As I have been reading books I have found that many of them recommend business loans. One book that was coaching specific actually recommended you stay in school for as long as possible taking advantage of the up to 200,000 dollars you could get from the government in student loans. It blew my mind to actually read those words. Now what do you do when you get out and have to start paying them with interest. I have actually had some trouble finishing the book because of all the advice that puts you in debt.
I am using all the free resources I can and the rest will be paid for with cash. I don’t believe in using debt as a tool. I am going to budget business expenses in and pay for them as I go. I am a big Dave Ramsey fan and have learned a lot from his ministry. I listen to his radio program everyday and have heard enough stories to know it can be done.

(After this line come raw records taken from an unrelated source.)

Si 6.495 5.947 11.354
Si 9.318 5.989 11.442
O 6.766 0.229 11.538
Si 10.026 1.206 11.468
O 3.49 2.828 11.538
Si 5.047 3.269 11.45
O 5.295 4.867 11.524
O 9.126 7.593 11.523
Si 1.915 3.219 11.565
O 0.914 1.958 11.831
O 7.915 5.321 11.89
O 9.995 10.122 11.855
O 8.719 1.912 12.152
O 6.009 7.207 12.227
O 0.015 5.675 12.45
O 6.053 2.551 12.508
Si 7.216 1.419 12.564
O 1.865 4.135 12.907
W 0.998 5.378 14.019
O 7.242 0.844 14.099
Zr 6.028 7.556 14.167
O 5.123 9.479 14.268
O 2.353 6.355 14.368
O 7.056 5.88 14.668
O 7.854 8.531 14.675
O 10.231 6.66 14.754
O 0.289 9.162 14.976
O 7.982 3.418 15.051
W 5.844 0.302 15.236
O 4.745 1.583 15.332
O 0.569 4.096 15.266
O 2.216 0.6 15.488
O 4.798 7.05 15.583
W 9.256 7.985 15.646
W 7.661 4.796 16.012
O 10.351 1.421 16.138
W 1.083 10.153 16.312
O 8.501 6.692 16.607
W 0.216 3.008 16.837
O 6.094 10.116 16.877
O 6.241 4.396 16.967
O 2.268 8.858 16.978
O 9.499 9.159 17.03
O 9.283 4.314 17.113
Zr 3.543 7.118 17.052
O 2.236 5.749 17.201
O 1.888 3.09 17.36
O 0.858 0.166 18.183
O 10.281 2.651 18.641
O 4.342 5.808 18.618
O 4.123 8.315 18.73
Hf 2.58 4.603 18.849
O 4.073 0.326 18.892
O 7.69 0.359 18.893
O 4.179 3.238 18.922
O 7.579 5.649 18.927
O 7.569 8.389 18.897
O 7.535 3.121 19.023
O 0.604 8.285 19.118
Hf 5.934 9.81 19.067
Hf 5.905 4.413 19.212
O 0.573 5.175 19.153
Hf 9.304 9.527 19.153
Hf 2.404 9.598 19.176
Hf 9.183 4.456 19.311
Hf 4.063 1.81 20.347
Hf 7.649 1.726 20.414
Hf 0.6 1.875 20.445
Hf 4.205 7.08 20.427
Hf 7.568 7.067 20.421
O 2.192 0.642 20.505
O 9.553 0.592 20.487
O 2.521 5.932 20.456
Hf 0.633 6.838 20.459
O 5.859 0.697 20.567
O 2.245 3.193 20.677
O 5.826 5.878 20.704
O 9.298 5.934 20.739
O 5.813 8.492 20.797
O 5.811 3.174 20.89
O 9.362 3.167 20.927
O 9.238 8.443 20.875
O 2.503 8.453 20.865
O 0.59 2.048 22.531
O 4.088 2.049 22.531
O 7.589 2.05 22.533
O 0.59 7.3 22.523
O 4.091 7.301 22.523
O 7.592 7.301 22.525
O 0.591 4.575 22.721
O 4.087 4.575 22.718
O 7.589 4.577 22.721
O 0.59 9.827 22.721
O 4.095 9.828 22.72
O 7.593 9.829 22.717
Hf 2.338 3.458 23.013
Hf 5.838 3.461 23.01
Hf 9.339 3.46 23.012
Hf 2.342 8.712 23.004
Hf 5.843 8.712 23.004
Hf 9.341 8.711 23.006
Hf 0.591 0.795 24.115
Hf 4.093 0.795 24.114
Hf 7.592 0.796 24.114
Hf 0.592 6.048 24.108
Hf 4.089 6.048 24.106
Hf 7.59 6.048 24.108
O 2.338 2.088 24.489
O 5.836 2.093 24.487
O 9.342 2.091 24.487
O 2.341 4.898 24.538
O 5.838 4.902 24.532
O 9.339 4.9 24.536
O 2.339 7.341 24.476
O 5.84 7.343 24.478
O 9.343 7.341 24.48
O 2.343 10.146 24.534
O 5.845 10.149 24.536
O 9.339 10.147 24.539

A slab (Hf24O118Si24W6Zr2), relaxed in r2SCAN:
174
Lattice="10.5 0 0 0 10.5 0 0 0 31" pbc="T T F"
O 3.676 7.601 5.491
O 3.082 10.198 5.624
O 5.307 5.463 5.706
O 2.122 2.226 5.787
O 2.661 4.949 5.781
O 0.123 4.007 5.982
O 5.762 9.239 5.997
Si 3.829 6.07 6.088
O 0.396 0.261 6.215
O 7.866 4.524 6.24
O 7.292 7.121 6.231
Si 4.127 9.036 6.17
O 8.884 2.026 6.34
Si 1.704 3.715 6.344
O 8.358 9.813 6.294
Si 1.979 0.696 6.363
Si 6.698 5.622 6.587
Si 9.169 3.607 6.665
Si 7.172 8.71 6.663
Si 9.377 0.523 6.793
O 3.804 6.419 7.671
O 4.008 9.13 7.786
O 1.901 3.538 7.947
O 2.336 0.606 7.958
O 6.119 5.39 8.139
O 9.402 3.874 8.25
O 7.287 8.563 8.297
O 9.405 0.626 8.42
O 8.967 6.445 8.534
Si 3.455 10.267 8.782
Si 4.685 5.792 8.862
Si 9.754 5.168 9.155
O 0.86 5.498 9.207
Si 8.414 7.812 9.208
O 4.608 0.813 9.305
Si 2.032 4.362 9.316
O 9.747 8.758 9.304
O 3.591 4.795 9.533
Si 9.408 10.269 9.79
O 5.039 6.898 9.974
O 2.757 9.479 9.993
O 1.631 3.473 10.587
O 0.003 0.488 10.721
O 9.235 4.87 10.668
O 8.001 7.473 10.734
O 8.011 10.01 10.673
Si 4.836 1.298 10.875
O 4.366 2.851 11.084
O 6.363 1.38 11.423
Si 4.885 7.091 11.574
Si 7.507 8.739 11.631
Si 3.034 9.432 11.588
O 4.077 0.181 11.802
O 3.539 7.928 11.972
O 6.011 8.206 11.998
O 4.928 5.536 12.149
Si 0.651 0.482 12.205
Si 1.594 3.369 12.199
Si 9.189 4.359 12.192
O 8.253 3.042 12.292
Si 4.508 3.936 12.329
O 1.625 9.695 12.335
O 1.53 1.793 12.51
Si 6.941 2.187 12.716
O 0.213 4.087 12.709
O 2.958 3.978 12.862
O 8.145 9.058 13.08
O 5.74 3.232 13.199
O 8.464 5.471 13.185
O 9.953 0.481 13.256
O 7.445 1.066 13.804
Si 8.602 10.401 13.901
O 3.258 10.141 14.524
W 8.118 5.903 14.988
O 1.447 8.154 15.243
O 9.046 9.9 15.361
O 6.555 6.591 15.505
O 9.373 7.061 15.504
O 4.178 7.612 15.543
O 2.792 4.308 15.784
W 2.999 9.051 15.79
O 8.357 4.492 15.899
Hf 10.319 8.709 16.291
O 4.55 2.165 16.761
O 1.42 2.127 16.906
W 2.959 3.116 16.986
O 1.543 9.786 16.965
W 5.025 6.878 17.108
O 4.155 9.818 17.098
O 5.077 5.188 17.286
O 7.037 10.436 17.389
O 10.26 7.458 17.98
O 9.691 9.98 17.982
Hf 5.008 0.783 18.085
O 3.568 7.359 18.128
O 6.325 7.609 18.14
Zr 1.05 0.672 18.338
O 9.618 1.88 18.394
W 8.221 0.494 18.579
O 3.012 3.933 18.567
O 6.893 1.894 18.726
O 2.993 1.288 18.77
O 10.089 4.807 18.895
W 10.148 6.464 19.431
O 1.445 6.55 19.942
O 1.769 9.364 19.878
O 7.743 9.675 19.864
O 8.381 6.806 19.983
O 4.981 1.34 20.143
O 4.826 9.194 20.093
Hf 9.968 2.976 20.165
O 4.877 6.619 20.2
Hf 3.151 7.812 20.171
Zr 6.493 7.798 20.25
O 8.129 3.963 20.28
O 0.685 1.23 20.383
Hf 3.212 2.706 20.356
O 1.374 3.703 20.44
O 4.941 3.816 20.39
O 8.563 1.433 20.634
Hf 6.608 2.584 20.692
O 10.142 6.215 21.51
Hf 1.422 10.291 21.614
O 3.031 1.124 21.739
Hf 4.757 10.464 21.704
Hf 1.455 5.204 21.77
Hf 4.854 5.295 21.763
Hf 8.295 5.27 21.786
O 3.064 6.419 21.826
Hf 8.169 10.348 21.817
O 6.645 6.419 21.869
O 6.506 1.104 22.1
O 6.591 9.042 22.124
O 3.108 9.067 22.142
O 10.034 9.517 22.133
O 9.963 3.759 22.195
O 3.147 3.895 22.222
O 6.602 3.913 22.302
O 1.324 5.033 23.87
O 4.826 5.036 23.871
O 8.315 5.034 23.873
O 1.322 10.281 23.865
O 4.822 10.284 23.86
O 8.313 10.283 23.862
O 1.326 2.504 24.058
O 4.823 2.507 24.064
O 8.321 2.507 24.061
O 1.325 7.754 24.061
O 4.828 7.753 24.064
O 8.324 7.753 24.061
Hf 3.077 8.868 24.345
Hf 6.574 8.87 24.345
Hf 10.074 8.869 24.346
Hf 3.075 3.62 24.352
Hf 6.572 3.624 24.355
Hf 10.075 3.621 24.35
Hf 1.324 1.031 25.448
Hf 4.823 1.03 25.448
Hf 8.32 1.033 25.447
Hf 1.325 6.284 25.453
Hf 4.826 6.283 25.458
Hf 8.324 6.284 25.457
O 3.075 4.986 25.827
O 6.572 4.987 25.835
O 10.075 4.987 25.825
O 3.076 10.234 25.818
O 6.569 10.237 25.819
O 10.067 10.236 25.818
O 3.072 2.176 25.877
O 6.572 2.179 25.878
O 10.075 2.177 25.87
O 3.075 7.428 25.875
O 6.577 7.432 25.88
O 10.075 7.429 25.876

A slab (Hf24O118Si24W6Zr2), relaxed in r2SCAN:
174
Lattice="10.5 0 0 0 10.5 0 0 0 30" pbc="T T F"
O 2.317 4.683 5.029
O 4.77 3.497 5.223
O 10.159 4.002 5.192
O 4.715 6.122 5.3
O 7.372 3.883 5.581
Si 3.841 4.795 5.622
O 1.594 2.268 5.803
Si 1.159 3.825 5.818
O 6.919 7.622 5.833
O 6.469 1.469 6.055
Si 6.066 3.047 6.106
Si 8.874 3.632 6.143
O 2.811 0.039 6.175
O 8.157 9.908 6.176
Si 5.41 7.195 6.31
O 8.982 2.022 6.437
O 4.389 8.449 6.378
O 9.612 7.793 6.59
Si 7.846 0.887 6.732
Si 8.081 8.376 6.717
Si 2.26 1.358 6.952
Si 3.17 9.232 7.069
O 3.602 4.779 7.221
O 1.856 8.238 7.235
O 1.033 4.197 7.404
O 8.996 4.578 7.466
O 5.712 3.369 7.678
Si 0.318 7.854 7.711
O 3.384 2.216 7.764
O 5.585 6.609 7.825
O 1.217 0.791 8.054
Si 4.162 3.597 8.163
O 7.768 0.681 8.318
Si 10.361 4.846 8.318
O 7.567 8.204 8.277
O 3.718 9.927 8.445
O 0.245 6.421 8.484
O 10.392 9.069 8.687
Si 6.624 7.049 8.987
Si 0.569 10.418 9.223
O 7.307 5.619 9.385
O 7.658 2.913 9.552
O 5.621 0.935 9.73
Si 7.201 1.335 9.685
O 4.063 4.061 9.706
Si 4.174 0.167 9.819
O 10.464 4.123 9.758
O 10.075 0.991 9.853
Si 7.378 4.307 10.313
O 5.979 7.621 10.345
O 1.419 9.752 10.435
O 3.215 1.3 10.567
O 4.122 9.413 10.809
O 7.907 0.852 11.091
Si 4.602 4.302 11.238
O 6.161 3.93 11.266
Si 10.092 4.082 11.338
Si 9.509 1.083 11.354
O 8.568 4.738 11.36
O 4.592 5.856 11.696
O 9.908 2.568 11.881
Si 5.659 7.115 11.89
O 10.318 7.958 11.927
Si 0.793 9.239 11.854
Si 3.34 1.691 12.159
O 3.894 3.215 12.211
O 0.285 5.173 12.268
O 10.249 10.471 12.27
Si 3.798 9.377 12.385
O 7.138 6.842 12.517
Zr 9.138 6.478 12.74
O 2.198 9.094 12.726
O 4.828 8.196 12.825
O 4.122 0.427 12.868
O 1.964 1.781 13.055
O 9.101 5.203 14.306
O 4.903 4.965 14.502
O 0.495 3.499 14.559
O 10.291 7.244 14.556
O 0.362 0.375 14.796
W 1.285 1.878 14.82
O 2.071 5.749 14.805
W 0.315 5.37 15.074
O 8.406 9.852 15.385
O 2.995 1.632 15.492
Zr 10.312 8.99 15.559
W 3.962 5.464 15.82
O 3.931 7.304 15.851
O 1.67 8.636 16.241
O 2.841 4.09 16.451
O 0.926 2.171 16.684
O 4.192 9.966 16.684
O 0.176 5.286 16.796
O 6.686 1.091 17.043
W 3.307 8.595 17.139
W 7.872 10.276 17.07
W 2.924 2.405 17.287
O 5.035 5.227 17.273
O 6.757 8.886 17.438
O 9.712 8.918 17.423
O 9.262 0.962 17.615
O 4.626 2.39 17.615
O 2.376 1.124 18.471
O 4.294 7.673 18.451
O 2.317 9.25 18.64
Hf 0.229 1.702 18.717
O 2.055 3.552 18.778
O 7.167 3.46 18.886
O 9.844 3.512 18.875
O 9.639 6.71 18.931
O 1.717 6.78 18.913
Hf 6.119 1.652 19.077
Hf 0.352 8.41 19.11
Hf 5.83 4.976 19.218
Hf 0.414 5.166 19.245
O 6.734 6.806 19.217
O 7.476 10.387 19.174
Hf 5.897 8.771 19.392
O 4.788 0.17 19.503
O 0.161 10.384 19.601
O 4.873 3.035 19.981
O 4.202 5.394 20.309
Hf 3.071 7.041 20.442
Hf 2.941 10.293 20.359
Hf 8.463 3.419 20.516
Hf 8.322 6.813 20.527
O 9.679 1.783 20.631
Hf 3.073 3.515 20.583
O 9.522 8.504 20.669
O 4.273 8.616 20.749
Hf 8.804 10.442 20.689
O 9.573 5.129 20.824
O 7.12 1.672 20.949
O 1.738 5.12 20.945
O 2.177 1.662 20.964
O 7.017 5.04 20.991
O 1.71 8.614 20.978
O 7.059 8.618 21.028
O 2.973 3.387 22.643
O 8.224 3.384 22.646
O 2.969 6.894 22.641
O 8.221 6.883 22.645
O 2.975 10.385 22.639
O 8.226 10.378 22.647
O 0.448 3.387 22.835
O 5.7 3.385 22.84
O 0.444 6.887 22.835
O 5.696 6.885 22.837
O 0.449 10.386 22.834
O 5.701 10.385 22.84
Hf 1.566 1.636 23.124
Hf 6.816 1.634 23.133
Hf 1.562 5.139 23.126
Hf 6.812 5.137 23.131
Hf 1.565 8.637 23.123
Hf 6.814 8.635 23.13
Hf 4.228 3.384 24.227
Hf 9.48 3.384 24.228
Hf 4.225 6.886 24.226
Hf 9.478 6.885 24.227
Hf 4.228 10.384 24.225
Hf 9.483 10.382 24.226
O 0.129 1.634 24.648
O 2.937 1.637 24.596
O 8.189 1.637 24.602
O 2.933 5.14 24.596
O 8.187 5.137 24.601
O 0.129 8.635 24.65
O 2.936 8.641 24.597
O 8.187 8.634 24.603
O 5.377 1.634 24.653
O 0.127 5.136 24.65
O 5.374 5.136 24.653
O 5.376 8.633 24.653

There will be a budget set monthly and I will set a maximum amount that I am going to spend. Most months we are able to save all of my income for the down-payment on a new home and we can cut back on that slightly. I can put one of my biweekly checks into a business account each month until I start making money and don’t need to supplement it with my current job.
This business does not require a lot of overhead so I am in a good position. I will need a website and billing software. I will need a reliable phone as most of the business will be 1 hour phone consultations. I don’t need an office but when we move I will look for a place with a place I can use for an office. Face to Face consultations can be done in the clients home or a place of their choosing until I can set up a home office.
The majority of money spent on this business will be for continuing education. I do already have a Bachelors in Social Work. That will help me to get started but once I have a strong client base I plan to take classes and attend workshops that will further my career. I don’t take education lightly and I think it will be detrimental to my success in this business. However it is something that can be done with cash as the business starts to make some money.